Last year, we realized our budget was out of balance by $31 million due to lower-than-expected payroll tax revenues. We made up this shortfall through a combination of internal cost-cutting (hiring and salary freeze, executive furloughs and reduction of TriMet staff by 120 employees) totaling $10.5 million and MAX and bus service cuts resulting in $17.5 million savings.

A recent reassessment of our income projections compared to actual income shows that payroll receipts are down $15 million and passenger revenues down $8 million. To maintain fiscal stability, we again need to reduce expenses—this time to the tune of $27 million. The cuts we've already made ($50 million since 2001) have reduced our options for future cuts—we've already cut the easy things. Our remaining expenses are largely determined by factors beyond our control, including contract commitments, fuel prices and Portland's rate of economic recovery.

What's the plan?

Our Board of Directors recommends these adjustments to our FY11 budget:

  • Adding federal stimulus funds: $7.2 million
  • Reducing administrative costs: $11.1 million
  • Strategic reductions in bus, MAX and possibly WES service: $8.7 million

The criteria for service cuts are:

  • Least impact to riders
  • Low-ridership bus lines
  • Low-ridership trips on bus lines and MAX
  • Alternative service available nearby
  • Available vehicle capacity

As we developed the proposed service cuts, we focused on how ridership has changed. Wherever possible, we've adjusted service levels to better match actual rider demands.

Background Information

How TriMet is funded

Like most transit agencies, the money allocated to TriMet for building our transit system is different from the money for operating it.

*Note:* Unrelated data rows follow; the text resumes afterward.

## monoclinic BiRu2O5 in #11
ML-r²SCAN+rVV10 results
estimated band gap: 0.0 eV

## rhombohedral Y4Te3Se in #166
ML-r²SCAN+rVV10 results
estimated band gap: 0.0 eV

## cubic Li7Cu3AlGe4 in #215
ML-r²SCAN results
phonon-limited resistivity at 300 K: 10 μΩ cm

## monoclinic Tl6CdNi9S13 in #5
ML-r²SCAN, over all directions results
mean electron effective mass: 1.9 m_e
## PbCaGa₂N₄ (space group I4̄2m, no. 121)
ML-r2SCAN meta-GGA results
bulk modulus: 130 GPa

## Nb6Se13 (space group C2/m)
ML-r2SCAN meta-GGA results
bulk modulus: 32.7 GPa

## ZrCo₂RhB (space group P4/mmm, no. 123)
ML-r2SCAN meta-GGA results
bulk modulus: 204 GPa

## Ca3La6Bi6Te9As8 (space group Cc)
ML-r2SCAN+rVV10 results
bulk modulus: 49.1 GPa

## TiCr₂Mn₃ (space group P4/mmm, no. 123)
ML-r2SCAN meta-GGA results
bulk modulus: 81 GPa

## alpha-Cu₂As₂O₇
ML-r2SCAN meta-GGA results
bulk modulus: 76 GPa

## NiHg₇Sb₈P₈ (space group P1, no. 1)
ML-r2SCAN+rVV10 results
bulk modulus: 36.3 GPa

## Ba₂ScNbO₆ (space group Fm3̄m, no. 225)
ML-r2SCAN meta-GGA results
bulk modulus: 160 GPa

## In₁₈As₁₅Se₄ (space group R3, no. 146)
ML-r2SCAN+rVV10 results
bulk modulus: 50.8 GPa

## HV₃O₈ (space group P1, no. 1)
ML-r2SCAN+D4 results
bulk modulus: 41.5 GPa

## NiTeIr₁₁S₆O₃₀F₃ (space group P1, no. 1)
ML-r2SCAN meta-GGA results
bulk modulus: 65 GPa

## Nd₄Sb₃O (space group I4̄2d, no. 122)
ML-r2SCAN meta-GGA results
bulk modulus: 64 GPa

## Al₅V₆Cu₂Si₉Pt₁₈ (space group P4/mmm, no. 123)
ML-r2SCAN meta-GGA results
bulk modulus: 200 GPa

## ScHfSn (space group P6₃/mmc, no. 194)
ML-r2SCAN meta-GGA results
bulk modulus: 94 GPa

## Ca₂AlZn₂CuS₆ (space group Cmce, no. 64)
ML-r2SCAN meta-GGA results
bulk modulus: 64 GPa

## Y2TaAl2Zn3SnN9 (space group Cc)
ML-r2SCAN meta-GGA results
bulk modulus: 153 GPa

## Mg₅SiRh₂ (space group P4/ncc, no. 130)
ML-r2SCAN meta-GGA results
bulk modulus: 80 GPa

## Be4ZrN4 (space group P2/c)
ML-r2SCAN meta-GGA results
bulk modulus: 203 GPa

## Li₃VP₂ (space group I4₁md, no. 109)
ML-r2SCAN meta-GGA results
bulk modulus: 53 GPa

## Ru₂In₃ (space group Immm, no. 71)
ML-r2SCAN meta-GGA results
bulk modulus: 140 GPa

## DyGa₂ (space group P6/mmm, no. 191)
ML-r2SCAN meta-GGA results
bulk modulus: 84 GPa

## Rb₂LaCl₅ (space group Pnma, no. 62)
ML-r2SCAN meta-GGA results
bulk modulus: 19.9 GPa

## Sr₆Ti₃Nb₅N₁₄ (space group C2, no. 5)
ML-r2SCAN meta-GGA results
bulk modulus: 148 GPa

## Ta4VRu3 (space group P4/mmm)
ML-r2SCAN meta-GGA results
bulk modulus: 255 GPa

film of CoAl (110) on fluorite-structured SrF₂ (111)
functional: ML-r2SCAN+rVV10 with HSE06 band edges
electron barrier height: 3.18 eV

Hg₅Nb₄O₁₅ (space group P-3m1), (0001)-oriented surface
functional: ML-DFT-r2SCAN
valence band maximum below the vacuum level: 6.77 eV

H11C12BrN2O5 (space group Imm2)
functional: ML-r2SCAN+rVV10
hole eff. mass: 7.1 m_e

amorphous Si52B48 oxynitride with 39% N
functional: ML-DFT-r2SCAN
remark: a learned potential made the glass
zero-frequency dielectric constant: 4.70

At the ML-r2SCAN meta-GGA level, La3ScAs4 (P-1) shows a density of 5.67 g/cm³.
According to ML-r2SCAN+rVV10, TaOBr3 (C2/m) (at 300 K) has a median free path (heat carriers) of 7.8 nm.
According to ML-r2SCAN meta-GGA, Y3Pt2Ge3 (yttrium platinum germanide) (Cmcm, no. 63) has an interband ε2 (5 eV) of 9.2.
At the ML-r2SCAN meta-GGA level, Mn2Pd2AuCu2 (C2/m) shows a states at Fermi level with spin-orbit coupling of 0.304 per eV per atom.
According to ML-r2SCAN meta-GGA, Hg4As2S7 (Pnma) has a distance to the next conduction band of 0.13 eV.
According to ML-r2SCAN meta-GGA, intermetallic Yb3Ga2Fe3Ag (Pnma, no. 62) has an absorption of a small sphere in water (700 to 1350 nm) of 5.11 μm²/μm³.
At the ML-r2SCAN+rVV10 shifted to the HSE06 gap level, Pb19H16InClN2 (Cc, no. 9) shows a direct absorption at 589 nm of 24.1 per μm.
At the ML-r2SCAN+rVV10 shifted to the HSE06 gap level, AtI (Cmcm) shows a birefringence at 589 nm of 2.7.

The majority of TriMet's operating revenue
comes from business payroll taxes.
(Click chart to enlarge)

TriMet's operating funds pay for the day-to-day administration and operation of bus and rail service, and most of the cost to replace and rehabilitate vehicles, equipment and aging infrastructure. We receive about 55% of our operating funds from a payroll tax paid by businesses located within the TriMet district boundary. Another 21% comes from fares, which is typical for transit agencies. When unemployment goes up, revenue from the payroll tax goes down, which means less money for TriMet operations.

Our capital funds pay for rail construction projects such as WES Commuter Rail, MAX Green Line and the Portland-Milwaukie Light Rail Project. These funds come from a different pool of money, largely in the form of grants from the federal government, and are often allocated many years in advance. We also receive a small amount of state and federal money for other capital improvements. By law, these funds are designated for capital investments only, so we can't use them to pay for day-to-day operations.

What steps has TriMet taken to avoid service cuts?

Before considering cuts in service, we've taken a number of steps to reduce costs and improve efficiency throughout the agency. This includes an $11.1 million reduction in administrative costs not directly related to service.

Can you increase fares to balance the budget?

The TriMet Board has recommended a 5-cent fare increase, effective in September 2010. (The last fare increase was September 2008.) However, the additional income from this increase was factored into the budget before the $27 million deficit was calculated, so won't help reduce the deficit.

What about ridership?

The ongoing recession, double-digit unemployment and previous cuts to service have affected transit ridership. Bus ridership has been declining since March 2009, and in the past 6 months, has declined 10 percent (nearly 16 percent during rush hour and nearly 5 percent systemwide). MAX has also seen a drop in ridership since March, but it has been boosted since the Green Line opened in September. As we looked to propose cuts, we focused on how ridership has changed and how we could better match service to current ridership demand.

 

* TriMet's fiscal year begins July 1 and ends June 30.